Investors are particularly optimistic about their ability to maintain their household income over the next 12 months as well as reaching their five-year investing goals, with 71% saying they’re at least somewhat optimistic about both, according to the survey of 1,321 investors aged 18 and over with household savings and investments of $10,000 or more conducted in February. Sixty percent of investors are at least somewhat optimistic about the 12-month outlook for economic growth, unemployment and market performance, the survey found. Only 45% of respondents say they’re “very” or “somewhat concerned” about the recent volatility, compared to 53% who said so in 2015 and 64% in 2016, according to the poll. Fifty-two percent, meanwhile, say they’re “not too concerned” or “not at all concerned” about the recent volatility.

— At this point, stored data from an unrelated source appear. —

Relaxed structures: Ti24Al8C15P

A second P atom was put on C sites at different distances from the first, in P-doped Ti3AlC2. All runs used one cell of 48 atoms, in which the atoms and the lattice relaxed.

Ti24Al8C15P (P3m1), relaxed in r2SCAN:
{"group": "P3m1", "cell": {"a": 6.191, "c": 18.658}, "sites": [["Al", "1b", "1/3", "2/3", 0.2487], ["Al", "1b", "1/3", "2/3", 0.755], ["Al", "3d", 0.3318, 0.1659, 0.2491], ["Al", "3d", 0.3413, 0.1706, 0.7512], ["C", "1a", 0, 0, 0.9311], ["C", "1c", "2/3", "1/3", 0.0697], ["C", "1c", "2/3", "1/3", 0.4271], ["C", "3d", 0.0003, 0.5001, 0.9314], ["C", "3d", 0.1667, 0.3334, 0.0697], ["C", "3d", 0.1675, 0.3349, 0.4286], ["C", "3d", 0.5, 0.0001, 0.5687], ["P", "1a", 0, 0, 0.5716], ["Ti", "1a", 0, 0, 0.1267], ["Ti", "1a", 0, 0, 0.3723], ["Ti", "1b", "1/3", "2/3", 0.0005], ["Ti", "1b", "1/3", "2/3", 0.4985], ["Ti", "1c", "2/3", "1/3", 0.6264], ["Ti", "1c", "2/3", "1/3", 0.8747], ["Ti", "3d", 0, 0.5, 0.1268], ["Ti", "3d", 0.0029, 0.5014, 0.3706], ["Ti", "3d", 0.1665, 0.3329, 0.8741], ["Ti", "3d", 0.1808, 0.3615, 0.6321], ["Ti", "3d", 0.3333, 0.1666, 0.0006], ["Ti", "3d", 0.3477, 0.1739, 0.4965]]}

Ti24Al8C15P (P3m1), relaxed in PBEsol:
{"group": "P3m1", "cell": {"a": 6.153, "c": 18.52}, "sites": [["Al", "1b", "1/3", "2/3", 0.2487], ["Al", "1b", "1/3", "2/3", 0.7553], ["Al", "3d", 0.332, 0.166, 0.2491], ["Al", "3d", 0.3396, 0.1698, 0.7511], ["C", "1a", 0, 0, 0.9315], ["C", "1c", "2/3", "1/3", 0.0694], ["C", "1c", "2/3", "1/3", 0.4271], ["C", "3d", 0.0002, 0.5001, 0.9316], ["C", "3d", 0.1667, 0.3334, 0.0694], ["C", "3d", 0.1674, 0.3348, 0.4289], ["C", "3d", 0.5001, 0.0001, 0.5684], ["P", "1a", 0, 0, 0.5714], ["Ti", "1a", 0, 0, 0.1264], ["Ti", "1a", 0, 0, 0.3725], ["Ti", "1b", "1/3", "2/3", 0.0005], ["Ti", "1b", "1/3", "2/3", 0.4985], ["Ti", "1c", "2/3", "1/3", 0.6262], ["Ti", "1c", "2/3", "1/3", 0.8748], ["Ti", "3d", 0, 0.5, 0.1266], ["Ti", "3d", 0.003, 0.5015, 0.3708], ["Ti", "3d", 0.1664, 0.3328, 0.8744], ["Ti", "3d", 0.181, 0.362, 0.6319], ["Ti", "3d", 0.3333, 0.1666, 0.0006], ["Ti", "3d", 0.348, 0.174, 0.4964]]}

Ti24Al8C15P (P3m1), relaxed in r2SCAN+D3(BJ)-ATM:
{"group": "P3m1", "cell": {"a": 6.171, "c": 18.59}, "sites": [["Al", "1b", "1/3", "2/3", 0.2487], ["Al", "1b", "1/3", "2/3", 0.7551], ["Al", "3d", 0.3318, 0.1659, 0.2491], ["Al", "3d", 0.3411, 0.1705, 0.7512], ["C", "1a", 0, 0, 0.9311], ["C", "1c", "2/3", "1/3", 0.0698], ["C", "1c", "2/3", "1/3", 0.427], ["C", "3d", 0.0003, 0.5001, 0.9313], ["C", "3d", 0.1667, 0.3334, 0.0697], ["C", "3d", 0.1675, 0.3349, 0.4285], ["C", "3d", 0.5, 0.0001, 0.5688], ["P", "1a", 0, 0, 0.5717], ["Ti", "1a", 0, 0, 0.1269], ["Ti", "1a", 0, 0, 0.372], ["Ti", "1b", "1/3", "2/3", 0.0005], ["Ti", "1b", "1/3", "2/3", 0.4986], ["Ti", "1c", "2/3", "1/3", 0.6266], ["Ti", "1c", "2/3", "1/3", 0.8744], ["Ti", "3d", 0, 0.5, 0.1271], ["Ti", "3d", 0.0029, 0.5014, 0.3703], ["Ti", "3d", 0.1664, 0.3329, 0.8738], ["Ti", "3d", 0.1806, 0.3613, 0.6324], ["Ti", "3d", 0.3333, 0.1666, 0.0006], ["Ti", "3d", 0.3476, 0.1738, 0.4965]]}

Ti12Al4C7P (Pm), close pair, relaxed in r2SCAN:
{"group": "Pm", "cell": {"a": 5.413, "b": 3.109, "c": 18.721, "beta": 90.09}, "sites": [["Al", "1a", 0.0007, 0, 0.7519], ["Al", "1a", 0.991, 0, 0.2474], ["Al", "1b", 0.4962, 0.5, 0.7524], ["Al", "1b", 0.5122, 0.5, 0.2432], ["C", "1a", 0.3333, 0, 0.5736], ["C", "1a", 0.3336, 0, 0.9301], ["C", "1a", 0.6663, 0, 0.4321], ["C", "1a", 0.6671, 0, 0.0675], ["C", "1b", 0.1679, 0.5, 0.0678], ["C", "1b", 0.8301, 0.5, 0.5752], ["C", "1b", 0.8335, 0.5, 0.93], ["P", "1b", 0.1672, 0.5, 0.4292], ["Ti", "1a", 0.0007, 0, 0.9988], ["Ti", "1a", 0.3343, 0, 0.1246], ["Ti", "1a", 0.3665, 0, 0.3614], ["Ti", "1a", 0.6612, 0, 0.6324], ["Ti", "1a", 0.6663, 0, 0.8735], ["Ti", "1a", 0.9822, 0, 0.5079], ["Ti", "1b", 0.1665, 0.5, 0.8737], ["Ti", "1b", 0.1687, 0.5, 0.6305], ["Ti", "1b", 0.5003, 0.5, 0.9989], ["Ti", "1b", 0.5136, 0.5, 0.5053], ["Ti", "1b", 0.8056, 0.5, 0.3689], ["Ti", "1b", 0.835, 0.5, 0.1238]]}

Ti12Al4C7P (Pm), close pair, relaxed in PBEsol:
{"group": "Pm", "cell": {"a": 5.38, "b": 3.089, "c": 18.579, "beta": 90.09}, "sites": [["Al", "1a", 0.0002, 0, 0.7519], ["Al", "1a", 0.9934, 0, 0.2475], ["Al", "1b", 0.4965, 0.5, 0.7525], ["Al", "1b", 0.5104, 0.5, 0.2429], ["C", "1a", 0.3331, 0, 0.5732], ["C", "1a", 0.3336, 0, 0.9303], ["C", "1a", 0.6664, 0, 0.4325], ["C", "1a", 0.6672, 0, 0.0673], ["C", "1b", 0.1679, 0.5, 0.0675], ["C", "1b", 0.83, 0.5, 0.5753], ["C", "1b", 0.8334, 0.5, 0.9303], ["P", "1b", 0.167, 0.5, 0.4294], ["Ti", "1a", 0.0007, 0, 0.9988], ["Ti", "1a", 0.3342, 0, 0.1242], ["Ti", "1a", 0.3672, 0, 0.3616], ["Ti", "1a", 0.6609, 0, 0.6323], ["Ti", "1a", 0.6662, 0, 0.8737], ["Ti", "1a", 0.982, 0, 0.508], ["Ti", "1b", 0.1663, 0.5, 0.8739], ["Ti", "1b", 0.1687, 0.5, 0.6303], ["Ti", "1b", 0.5004, 0.5, 0.9989], ["Ti", "1b", 0.5138, 0.5, 0.5053], ["Ti", "1b", 0.8051, 0.5, 0.369], ["Ti", "1b", 0.8354, 0.5, 0.1236]]}

Ti12Al4C7P (Pm), close pair, relaxed in r2SCAN+D3(BJ)-ATM:
{"group": "Pm", "cell": {"a": 5.395, "b": 3.099, "c": 18.651, "beta": 90.09}, "sites": [["Al", "1a", 0.0007, 0, 0.7519], ["Al", "1a", 0.9912, 0, 0.2474], ["Al", "1b", 0.4963, 0.5, 0.7524], ["Al", "1b", 0.512, 0.5, 0.2432], ["C", "1a", 0.3333, 0, 0.5736], ["C", "1a", 0.3336, 0, 0.9301], ["C", "1a", 0.6662, 0, 0.432], ["C", "1a", 0.6671, 0, 0.0676], ["C", "1b", 0.168, 0.5, 0.0679], ["C", "1b", 0.8302, 0.5, 0.5753], ["C", "1b", 0.8335, 0.5, 0.93], ["P", "1b", 0.1672, 0.5, 0.4291], ["Ti", "1a", 0.0007, 0, 0.9988], ["Ti", "1a", 0.3342, 0, 0.125], ["Ti", "1a", 0.366, 0, 0.3611], ["Ti", "1a", 0.6612, 0, 0.6327], ["Ti", "1a", 0.6664, 0, 0.8732], ["Ti", "1a", 0.9824, 0, 0.5078], ["Ti", "1b", 0.1665, 0.5, 0.8734], ["Ti", "1b", 0.1687, 0.5, 0.6307], ["Ti", "1b", 0.5003, 0.5, 0.9989], ["Ti", "1b", 0.5136, 0.5, 0.5053], ["Ti", "1b", 0.8057, 0.5, 0.3686], ["Ti", "1b", 0.8351, 0.5, 0.1241]]}

Ti12Al4C7P (P-3m1), middle pair, relaxed in r2SCAN:
{"group": "P-3m1", "cell": {"a": 6.245, "c": 18.682}, "sites": [["Al", "2c", 0, 0, 0.2433], ["Al", "6i", 0.0109, 0.5054, 0.7521], ["C", "2d", "1/3", "2/3", 0.0692], ["C", "6i", 0.1661, 0.3322, 0.5704], ["C", "6i", 0.1665, 0.333, 0.9312], ["P", "2d", "1/3", "2/3", 0.4222], ["Ti", "1a", 0, 0, 0], ["Ti", "1b", 0, 0, 0.5], ["Ti", "2d", "1/3", "2/3", 0.627], ["Ti", "2d", "1/3", "2/3", 0.8752], ["Ti", "3e", 0, 0.5, 0], ["Ti", "3f", 0, 0.5, 0.5], ["Ti", "6i", 0.1506, 0.3011, 0.3658], ["Ti", "6i", 0.1668, 0.3336, 0.1256]]}

Ti12Al4C7P (P-3m1), middle pair, relaxed in PBEsol:
{"group": "P-3m1", "cell": {"a": 6.207, "c": 18.536}, "sites": [["Al", "2c", 0, 0, 0.243], ["Al", "6i", 0.0086, 0.5043, 0.752], ["C", "2d", "1/3", "2/3", 0.0688], ["C", "6i", 0.1662, 0.3324, 0.5701], ["C", "6i", 0.1665, 0.3331, 0.9314], ["P", "2d", "1/3", "2/3", 0.422], ["Ti", "1a", 0, 0, 0], ["Ti", "1b", 0, 0, 0.5], ["Ti", "2d", "1/3", "2/3", 0.6268], ["Ti", "2d", "1/3", "2/3", 0.8753], ["Ti", "3e", 0, 0.5, 0], ["Ti", "3f", 0, 0.5, 0.5], ["Ti", "6i", 0.1502, 0.3003, 0.366], ["Ti", "6i", 0.1669, 0.3339, 0.1253]]}

Ti12Al4C7P (P-3m1), middle pair, relaxed in r2SCAN+D3(BJ)-ATM:
{"group": "P-3m1", "cell": {"a": 6.225, "c": 18.612}, "sites": [["Al", "2c", 0, 0, 0.2433], ["Al", "6i", 0.0106, 0.5053, 0.7521], ["C", "2d", "1/3", "2/3", 0.0692], ["C", "6i", 0.1661, 0.3322, 0.5705], ["C", "6i", 0.1665, 0.333, 0.9311], ["P", "2d", "1/3", "2/3", 0.4221], ["Ti", "1a", 0, 0, 0], ["Ti", "1b", 0, 0, 0.5], ["Ti", "2d", "1/3", "2/3", 0.6273], ["Ti", "2d", "1/3", "2/3", 0.8749], ["Ti", "3e", 0, 0.5, 0], ["Ti", "3f", 0, 0.5, 0.5], ["Ti", "6i", 0.1507, 0.3013, 0.3655], ["Ti", "6i", 0.1669, 0.3337, 0.1259]]}

Ti12Al4C7P (P-6m2), far pair, relaxed in r2SCAN:
{"group": "P-6m2", "cell": {"a": 6.245, "c": 18.683}, "sites": [["Al", "1c", "1/3", "2/3", 0], ["Al", "1d", "1/3", "2/3", 0.5], ["Al", "3j", 0.3297, 0.1648, 0], ["Al", "3k", 0.3491, 0.1745, 0.5], ["C", "2i", "2/3", "1/3", 0.1768], ["C", "6n", 0.0001, 0.5, 0.3178], ["C", "6n", 0.1676, 0.3352, 0.1783], ["P", "2g", 0, 0, 0.3207], ["Ti", "2g", 0, 0, 0.1229], ["Ti", "2h", "1/3", "2/3", 0.2479], ["Ti", "2i", "2/3", "1/3", 0.3746], ["Ti", "6n", 0.003, 0.5015, 0.1208], ["Ti", "6n", 0.1806, 0.3613, 0.3806], ["Ti", "6n", 0.3482, 0.1741, 0.246]]}

Ti12Al4C7P (P-6m2), far pair, relaxed in PBEsol:
{"group": "P-6m2", "cell": {"a": 6.207, "c": 18.539}, "sites": [["Al", "1c", "1/3", "2/3", 0], ["Al", "1d", "1/3", "2/3", 0.5], ["Al", "3j", 0.3303, 0.1652, 0], ["Al", "3k", 0.3456, 0.1728, 0.5], ["C", "2i", "2/3", "1/3", 0.1767], ["C", "6n", 0.1675, 0.3351, 0.1786], ["C", "6n", 0.5, 0.0001, 0.3176], ["P", "2g", 0, 0, 0.3203], ["Ti", "2g", 0, 0, 0.1231], ["Ti", "2h", "1/3", "2/3", 0.2479], ["Ti", "2i", "2/3", "1/3", 0.3746], ["Ti", "6n", 0.0032, 0.5016, 0.121], ["Ti", "6n", 0.1807, 0.3615, 0.3803], ["Ti", "6n", 0.3486, 0.1743, 0.2459]]}

Ti12Al4C7P (P-6m2), far pair, relaxed in r2SCAN+D3(BJ)-ATM:
{"group": "P-6m2", "cell": {"a": 6.225, "c": 18.614}, "sites": [["Al", "1c", "1/3", "2/3", 0], ["Al", "1d", "1/3", "2/3", 0.5], ["Al", "3j", 0.3296, 0.1648, 0], ["Al", "3k", 0.3487, 0.1743, 0.5], ["C", "2i", "2/3", "1/3", 0.1767], ["C", "6n", 0.0001, 0.5, 0.3179], ["C", "6n", 0.1676, 0.3351, 0.1783], ["P", "2g", 0, 0, 0.3208], ["Ti", "2g", 0, 0, 0.1226], ["Ti", "2h", "1/3", "2/3", 0.248], ["Ti", "2i", "2/3", "1/3", 0.3749], ["Ti", "6n", 0.003, 0.5015, 0.1205], ["Ti", "6n", 0.1805, 0.361, 0.3809], ["Ti", "6n", 0.3482, 0.1741, 0.246]]}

Furthermore, 49% of respondents say they have “quite a lot” or “a great deal” of confidence when it comes to saving and investing for retirement in the stock market, compared to 36% in February 2016. Inflation, however, is a cause for concern: only 40% are at least somewhat optimistic and 34% are at least somewhat pessimistic, Wells Fargo and Gallup found.
Nonetheless, investor optimism remains at a 17-year high and essentially unchanged for the past two quarters, according to the poll. The investor optimism index was at +139 in the first quarter of 2018, compared to +126 a year ago and +147 in September 2000.
On the other hand, financial advisors may want to talk to their clients about taking advantage of recent tax law changes.
“Today’s low tax rates may make saving in after-tax investments such as Roth IRAs or Roth 401(k) plans a better choice for some investors than focusing exclusively on pre-tax investments like a traditional 401(k) or IRA,” Joe Ready, head of Wells Fargo Institutional Retirement and Trust, says in a statement. “This is using the assumption that an investor’s personal income tax rate may be higher by the time they retire.”
Fifty-seven percent of investors say their strategy isn’t going to change when asked whether they’re more likely to save for retirement through pre-tax or after-tax investments, the survey found.